◆ Exercise prompt
Give back the entries exactly, ending with the "PBEsol gives MoSiC2" line.

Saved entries
Computed values

PBE predicts that vanadium pentasulfide (I4/mmm) has an atomic volume of 29.3 Å3/atom.
rigid-ion Morse (force field) gives Ba2Zn3O5 (Immm) (pressure: 4 GPa) an atomic volume of 13.5 Å3/atom.
EAM (force field) predicts that TiTaCo8Cu2 (R3m) has an atomic volume of 12.5 Å3/atom.
PBE gives Al2PSb (R3m) (biaxially strained by +1% in the (0001) plane) an atomic volume of 25.6 Å3/atom.
rigid-ion Morse (force field) gives MgZnO2 (P3m1) (biaxially strained by +3.6% in the (0001) plane) (remark: doubtful: it relaxed to a cell whose proportions differ from the given one's by over 8%) an atomic volume of 10.7 Å3/atom.
PET-MAD-S 1.6 (machine-learned potential) gives GeSiO4 (Cc) (-0.8% biaxial strain in the (001) plane) an atomic volume of 15.2 Å3/atom.
SevenNet-l3i5 (machine-learned potential) gives HfZrTaN3 (P3m1) an atomic volume of 11.5 Å3/atom.
r2SCAN predicts that rock-salt cesium bromide has an atomic volume of 49.0 Å3/atom.
PBE predicts that InGaNAs (R3m) has an atomic volume of 19.8 Å3/atom.
In experiments on unstrained KCrS2 (R-3m), the volume is 19.99 Å³/atom (diffraction). SevenNet-0 (machine-learned potential) predicts that O3-potassium chromium disulfide (biaxially strained by -3.6% in the (0001) plane) has an atomic volume of 19.7 Å3/atom.
Experimentally, TaC (Fm-3m) has a volume of 11.04 Å³/atom (diffraction). AM05 predicts that zinc-blende tantalum carbide has an atomic volume of 13.7 Å3/atom.
PET-OMat-S (machine-learned potential) predicts that CuPt-ordered In2AsSb (R3m) has an atomic volume of 33.1 Å3/atom.
SevenNet-0 (machine-learned potential) predicts that In2GaSbAs2 (P3m1) (uniaxially strained by +0.8% along [0001]) has an atomic volume of 29.9 Å3/atom.
PBEsol gives CaCuP (P63/mmc) an atomic volume of 17.9 Å3/atom.
As measured, unstrained NaMnAs (P4/nmm) has a volume of 20.87 Å³/atom (diffraction). LDA gives NaMnAs (P4/nmm) (biaxially strained by -2.4% in the (110) plane) an atomic volume of 17.6 Å3/atom.
PBEsol gives MoSiC2 (P3m1) an atomic volume of 11.4 Å3/atom.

formula & symmetry & method & remark & V/N [Å^3/atom] & lab value \\
\hline
Hf2Zr3Se10 & C2/m & HSE06+D3 & - & 25.8 & - \\
TaMo3SeS5Te2 & Cm & r²SCAN+D3(BJ) & - & 20.4 & - \\
VBaS$_3$ & Cmc2$_1$ & DFT-r2SCAN & doubtful: this method may have relaxed the cell to another structure than the given one & 23.3 & volume 21.73 Å³/atom (diffraction) \\
TaAgRb$_2$S$_4$ & Fddd & DFT-HSE06 & - & 31.2 & volume 29.64 Å³/atom (diffraction) \\
V$_3$TiN$_2$ & Imma & DFT-r2SCAN & - & 11.0 & - \\
CoAsO$_4$ & C2/m & rVV10 & - & 10.7 & - \\
BaF6Sn & R-3m, no. 166 & DFT-HSE06 & - & 15.4 & - \\
LiNi$_2$Zr$_2$ & P4/mbm & optPBE-vdW & - & 17.0 & - \\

First-principles data

Ga5InN6 [P3m1, No. 156] was studied in r²SCAN0, where its computed direct band gap equals 2.758 eV.
Within DFT (LDA), GaAl [R-3m] (+1.5% shear strain between [1-100] and [0001]) is found to have a DOS near EF (about ±0.2 eV) of 0.393 states/eV per atom, an average Fermi velocity of 14.25 10⁵ m/s, an E_strain of -0.004 meV per atom and a shearing stress of -0.004 GPa.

GaInS2Te2Zn (P1); HSE06; computed Eg^dir: 1.949 eV
ZnSnSe3 (R-3); PBEsol; E_f: -0.38 eV per atom
Pb5S2SnTe4 (Cm); PBEsol; E_f: -0.39 eV per atom
rubidium azide (RbN3) (P4/mmm); SCAN; computed Eg^dir: 4.260 eV
gallium tantalate (GaTaO4) (Cmmm), [100] axis strained by +3%, remaining dimensions unchanged; G0W0+BSE; Eb (lowest direct exciton): 0.434 eV; refractive index at 589 nm including excitonic effects: 2.264
F2La2SeTe (Amm2); PBEsol; volume: 22.0 Å³/atom
pyrochlore scandium disilicate (Fd-3m), (111)-plane biaxial strain: -2%; r²SCAN+D3(BJ)-ATM; min. optical phonon freq. at Γ (imag. as negative): -25.77 cm^-1; direction-averaged optical dielectric constant: 4.088; long-wavelength index of refraction (isotropic average): 2.022; ne − no: 0.004 [measured: unstrained Sc2Si2O7 (thortveitite, C2/m): refractive index 1.756 (single crystal, at 589 nm, least principal value)]
AlGa2P3 (P6_3mc); PET-OMat-S (machine-learned potential); volume: 20.9 Å³/atom
LaNbO6Pb2 (I4/m); MACE-MPA-0 (machine-learned potential); volume: 15.7 Å³/atom
Ag3Cu (I4/mmm); MGGAC; average DOS within approximately ±0.2 eV of the Fermi level: 0.271 states/eV per atom; average vF: 12.88 10⁵ m/s
CuLa2Ni (Amm2); MACE-MPA-0 (machine-learned potential); isotropic shear modulus μ (Hill approximation): 13.65 GPa; Young's modulus (Voigt–Reuss–Hill average): 37.19 GPa; Poisson's ratio (Voigt–Reuss–Hill average): 0.362; longitudinal wave velocity of the polycrystalline aggregate: 3.027 km/s; polycrystalline shear wave velocity: 1.407 km/s; Debye temperature ΘD from the average sound velocity: 163.3 K
ordered Sn0.5Ge0.5O2 (I4_1md); PBEsol; highest Γ-point phonon frequency of the simulation cell: 797.0 cm^-1; energy of mixing ΔE_mix (reference states: GeO2 and SnO2, both in space group P42/mnm): 44.04 meV/atom
BaMgTe2 (R3m); PET-MAD-S 1.6 (machine-learned potential); volume: 33.9 Å³/atom
TiTaCu2Ge4 (P4mm); TPSS; average DOS within approximately ±0.2 eV of the Fermi level: 0.201 states/eV per atom
Mo2W7 (P-3m1); EAM (force field); C44: 151.5 GPa; Poisson's ratio (Voigt–Reuss–Hill average): 0.283; longitudinal wave velocity of the polycrystalline aggregate: 5.377 km/s; polycrystalline shear wave velocity: 2.957 km/s; Debye temperature ΘD from the average sound velocity: 390.4 K
AuMg3Pt2 (P4/mmm); AM05; computed electronic band gap: 0.00 eV
Cd2Cl7K3 (I4/mmm); SevenNet-0 (machine-learned potential); E_f: -1.59 eV per atom
LaCuAl2Ga (I4mm); HSE06; min. optical phonon freq. at Γ (imag. as negative): 108.4 cm^-1
Ag2CdSiTe4 (I-42m); PET-MAD-S 1.6+D3(BJ) (machine-learned potential) (remark: without LO-TO splitting); ω_max(Γ): 345 cm^-1
InO4Rb2Tl (P2/m), (010)-plane biaxial strain: +2%; r²SCAN0; computed Eg^dir: 3.503 eV
Ag4Cu3AuSb4 (I-42m); PBEsol; longitudinal wave velocity of the polycrystalline aggregate: 3.552 km/s; polycrystalline shear wave velocity: 1.398 km/s; Debye temperature ΘD from the average sound velocity: 177.3 K
Br5ClCs2Li4 (I-42m), under 1 GPa; r²SCAN0; computed electronic band gap: 7.13 eV
As2BaCuSr (Cmc2_1), shear strain of +3% between the [001] and [010] directions; PET-MAD-S 1.6 (machine-learned potential) (remark: doubtful: it relaxed to a cell whose proportions differ from the given one's by over 8%); ΔE vs. the undeformed cell: -0.508 meV/atom; shear stress: 0.276 GPa
Ge2NiSrZn (I4mm); PBEsol; volume: 18.5 Å³/atom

{"formula": "MoW2Si6", "sg": "Fmmm, #69", "case": "Si_W (q = 0), simulation box of 27 atoms", "xc": "DFT-r2SCAN", "average outward displacement of the defect's nearest neighbors [Å]": 0.030, "largest displacement magnitude among host-lattice atoms [Å]": 0.185}
{"formula": "Ge5Si9", "sg": "P1, #1", "case": "V_Si (q = 0) (site 6 of 9), simulation box of 28 atoms", "xc": "DFT-PBE", "average outward displacement of the defect's nearest neighbors [Å]": -0.240, "largest displacement magnitude among host-lattice atoms [Å]": 0.317}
When the (01-12) surface of Ni3Ir2 (R-3m) is calculated with DFT (r2SCAN), the specific surface energy is 2.4 J/m².

When Ba2Bi2O2Te3 (C2/m) is calculated with r²SCAN+rVV10, Reuss's bound at 300 K, the r2SCAN Reuss-averaged bulk modulus at 300 K is 32.5 GPa.

We ran DFT (r2SCAN) on Ca2PbSnTe4 (R-3m, No. 166) and found that its theoretical density is 5.69 g/cm³, its E_compound − E_competing phases is 37 meV atom⁻¹ and its cohesive energy is 3.53 eV per atom.

We ran r²SCAN+rVV10 on a (01-18)-oriented surface of BaCaNI (R-3m, No. 166) and found that its specific surface energy is 0.4 J/m².

We ran isotropic Eliashberg theory in r²SCAN on ZrTi3N4 (R-3m, No. 166) and found that its isotropic Eliashberg Tc (r2SCAN) is 12.2 K.

We ran MS2 on Sr3Au8 (Immm) and found that its mean atomic volume is 24 Å³ per atom.

When hexagonal CsNiF3 (P63/mmc) is calculated with r²SCAN+U, the theoretical density is 4.69 g/cm³ and the E_compound − E_competing phases is 8 meV atom⁻¹.

When CaHfGeO5 (C2/c, No. 15) is calculated with hybrid DFT (HSE06), the calculated bandgap energy is 5.6 eV.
Computed values

MnTiO4 [Pmmm]; r²SCAN+U; magnetic moment per atom 0.00 μB per atom
Mg4Ni2U2O11 [I4/mmm]; r²SCAN+U; magnetic moment per atom 0.00 μB per atom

◆ Response to this task
Computed values

PBE predicts that vanadium pentasulfide (I4/mmm) has an atomic volume of 29.3 Å3/atom.
rigid-ion Morse (force field) gives Ba2Zn3O5 (Immm) (pressure: 4 GPa) an atomic volume of 13.5 Å3/atom.
EAM (force field) predicts that TiTaCo8Cu2 (R3m) has an atomic volume of 12.5 Å3/atom.
PBE gives Al2PSb (R3m) (biaxially strained by +1% in the (0001) plane) an atomic volume of 25.6 Å3/atom.
rigid-ion Morse (force field) gives MgZnO2 (P3m1) (biaxially strained by +3.6% in the (0001) plane) (remark: doubtful: it relaxed to a cell whose proportions differ from the given one's by over 8%) an atomic volume of 10.7 Å3/atom.
PET-MAD-S 1.6 (machine-learned potential) gives GeSiO4 (Cc) (-0.8% biaxial strain in the (001) plane) an atomic volume of 15.2 Å3/atom.
SevenNet-l3i5 (machine-learned potential) gives HfZrTaN3 (P3m1) an atomic volume of 11.5 Å3/atom.
r2SCAN predicts that rock-salt cesium bromide has an atomic volume of 49.0 Å3/atom.
PBE predicts that InGaNAs (R3m) has an atomic volume of 19.8 Å3/atom.
In experiments on unstrained KCrS2 (R-3m), the volume is 19.99 Å³/atom (diffraction). SevenNet-0 (machine-learned potential) predicts that O3-potassium chromium disulfide (biaxially strained by -3.6% in the (0001) plane) has an atomic volume of 19.7 Å3/atom.
Experimentally, TaC (Fm-3m) has a volume of 11.04 Å³/atom (diffraction). AM05 predicts that zinc-blende tantalum carbide has an atomic volume of 13.7 Å3/atom.
PET-OMat-S (machine-learned potential) predicts that CuPt-ordered In2AsSb (R3m) has an atomic volume of 33.1 Å3/atom.
SevenNet-0 (machine-learned potential) predicts that In2GaSbAs2 (P3m1) (uniaxially strained by +0.8% along [0001]) has an atomic volume of 29.9 Å3/atom.
PBEsol gives CaCuP (P63/mmc) an atomic volume of 17.9 Å3/atom.
As measured, unstrained NaMnAs (P4/nmm) has a volume of 20.87 Å³/atom (diffraction). LDA gives NaMnAs (P4/nmm) (biaxially strained by -2.4% in the (110) plane) an atomic volume of 17.6 Å3/atom.
PBEsol gives MoSiC2 (P3m1) an atomic volume of 11.4 Å3/atom.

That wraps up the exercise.